The U.S. Consumer Financial Protection Bureau (CFPB) today proposed a rule to regulate data brokers that sell sensitive personal and financial information, including Social Security numbers, phone numbers, and financial data such as income. These sales generate more than $250 billion a year. Under the proposed rule, companies would need separate, explicit authorization from consumers to share credit reports, rather than a blanket agreement that is buried in fine print. Bartlett Naylor, financial policy advocate for Public Citizen, released the following statement:
“All of us leave our financial fingerprints everywhere, every day, between credit card swipes, internet communications, and more. Thieves, loan sharks, stalkers, even foreign espionage agents can exploit gaping holes in credit reporting enforcement that the CFPB is rightly proposing to repair.

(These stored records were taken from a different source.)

First-principles data

Formula & Space group & experiment & Functional & Calculated band gap E$_{g}$ [eV] \\
\hline
monoclinic Hg$_{3}$Se$_{2}$S & #5 & - & HSE06 with spin-orbit coupling & 1.55 \\
rhombohedral ordered Sn$_{0.5}$Ge$_{0.5}$Se & #160 & - & HSE06 & 0.53 \\
trigonal Sn$_{3}$TeS$_{5}$ & #157 & - & HSE06 & 1.65 \\
ZnO & P42/mnm & ZnO (P63mc): band gap 3.3 eV (298 K) & r²SCAN & 1.21 \\
orthorhombic PbSe$_{4}$ & #19 & - & HSE06 & 1.70 \\
monoclinic CsScBr$_{4}$ & #14 & - & HSE06 & 4.62 \\
monoclinic HfSnSe$_{4}$ & #10 & - & HSE06+D3 & 0.00 \\
orthorhombic ordered Ir$_{2}$Te$_{0.5}$Se$_{2.5}$ & #18 & - & HSE06 & 0.70 \\
orthorhombic ordered Ge$_{0.125}$Si$_{0.875}$C & #25 & - & DD-RSH-CAM with spin-orbit coupling & 2.31 \\
LiAgAl2Te4 & Pc & - & HSE06 & 2.75 \\
triclinic CuGaCOCl$_{4}$ & #2 & - & r²SCAN+D4 & 3.77 \\
rhombohedral ZnBe$_{4}$Te$_{4}$S & #160 & - & HSE06 & 2.42 \\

Simulation summary

CdHg3Zn2Te6 (P1), neutral native Hg interstitial (Hg_i), 24-atom supercell
functional: DFT-PBEsol
largest shift of a host atom: 0.301 Å

Na4SiGeO6 (Cm), neutral O vacancy (site 3 of 8), 24-atom cell
functional: DFT (LDA)
largest shift of a host atom: 0.354 Å

CaPbTe2 (P4/mmm), neutral H interstitial, 32-atom cell
functional: DFT-PBE
largest shift of a host atom: 0.397 Å

ZrNb3B8 (P6/mmm), neutral B interstitial, 24-atom cell
functional: DFT (r2SCAN)
largest shift of a host atom: 0.274 Å

alpha-cristobalite-like CO2 (P41212), neutral C interstitial, 24-atom cell
functional: DFT-PBE
largest shift of a host atom: 1.083 Å

Hf3TaSe7Te (P3m1), neutral native Ta interstitial (Ta_i), 36-atom supercell
functional: rVV10
largest shift of a host atom: 0.261 Å

BaCuB2O5 (C2), neutral H interstitial (H_i), 27-atom supercell
functional: DFT-PBE
largest shift of a host atom: 0.710 Å

InN (I4/mmm), neutral native In interstitial (In_i), biaxially strained by -0.75% in the (001) plane, cell of 32 atoms
functional: DFT-PBE
largest shift of a host atom: 0.574 Å

BiSbSTe2 (R3m), neutral native Te interstitial (Te_i), 35-atom supercell
functional: PBE+D3(BJ)
largest shift of a host atom: 3.047 Å

TaC (I4/mmm), neutral O interstitial (O_i), biaxially strained by -2% in the (001) plane, cell of 32 atoms
functional: DFT-PBE
largest shift of a host atom: 0.341 Å

LaAuAl3 (I4mm), neutral native La interstitial (La_i), 25-atom supercell
functional: DFT-PBE
largest shift of a host atom: 0.810 Å

Cu2O (Pn-3m), neutral Li interstitial, 24-atom cell
functional: DFT (r2SCAN)
largest shift of a host atom: 0.889 Å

DFT results

Sc₃Ni₂Zn in Fd-3m, no. 227, Hᵢ / DFT (r2SCAN) / H–host binding energy for a single guest atom 1.06 eV / ΔV on adding one H atom -0.1 Å3 / change in total cell magnetisation on addition of one hydrogen atom 0.00 μ_B
Li₁₁Ti₂₄N₃₆ in Cmm2, no. 35, Hᵢ / DFT (r2SCAN) / H–host binding energy for a single guest atom 0.23 eV / ΔV on adding one H atom 1.9 Å3 / change in total cell magnetisation on addition of one hydrogen atom 0.00 μ_B
UNiSi₂ in Cmcm, no. 63, Hᵢ / DFT (r2SCAN) / H–host binding energy for a single guest atom -0.02 eV / ΔV on adding one H atom 0.7 Å3 / change in total cell magnetisation on addition of one hydrogen atom 0.06 μ_B
Zr2CN in R-3m, interstitial H / DFT (r2SCAN) / H–host binding energy for a single guest atom -1.31 eV / ΔV on adding one H atom 2.5 Å3 / change in total cell magnetisation on addition of one hydrogen atom 0.00 μ_B
HfNbMoN₃ in R3, no. 146, Hᵢ / DFT (r2SCAN) / H–host binding energy for a single guest atom -1.04 eV / ΔV on adding one H atom 2.6 Å3 / change in total cell magnetisation on addition of one hydrogen atom 0.00 μ_B
silver gallium telluride in I-42d, no. 122, Hᵢ / r²SCAN+rVV10 (remark: in a cell of 8 atoms, may include the filling of a band) / H–host binding energy for a single guest atom -1.39 eV
MgHf₃N₄ in Pm-3m, no. 221, Hᵢ / DFT (r2SCAN) / H–host binding energy for a single guest atom -1.70 eV
lithium hafnate in C2/c, no. 15, Hᵢ / DFT (r2SCAN) / H–host binding energy for a single guest atom -2.84 eV / ΔV on adding one H atom 6.5 Å3 / change in total cell magnetisation on addition of one hydrogen atom 1 μ_B
W₃₅C₃₆ in Cm, no. 8, Hᵢ / DFT (r2SCAN) / H–host binding energy for a single guest atom 1.12 eV / ΔV on adding one H atom 0.6 Å3 / change in total cell magnetisation on addition of one hydrogen atom 0.00 μ_B
Y3Zr2Pt3 in P63/mcm, interstitial H / DFT (r2SCAN) / H–host binding energy for a single guest atom 1.18 eV / ΔV on adding one H atom -6.1 Å3 / change in total cell magnetisation on addition of one hydrogen atom -2.93 μ_B
SrPd₉Hg₂ in I4/mmm, no. 139, Hᵢ / DFT (r2SCAN) / H–host binding energy for a single guest atom 0.65 eV / ΔV on adding one H atom 3.3 Å3 / change in total cell magnetisation on addition of one hydrogen atom 0.00 μ_B
Sr₂ZrSiO₆ in Fm-3m, no. 225, Hᵢ / DFT (r2SCAN) / H–host binding energy for a single guest atom -3.41 eV / ΔV on adding one H atom 4.1 Å3 / change in total cell magnetisation on addition of one hydrogen atom 1 μ_B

“Scammers use this data to prey on seniors, who lost more than $3.4 billion in 2023, an increase of 11% over the previous year. Stalkers can perpetrate violence, including one who murdered a judge’s son after purchasing her home address. Bad actors can even purchase individually identified information about active-duty military members’ income, net worth, and credit rating, as well as sensitive contact information, raising the possibility of coercion, blackmail, or espionage.
“A Republican led congressional committee investigated this last year, a reminder that this isn’t a partisan issue. No one should side with data predators.”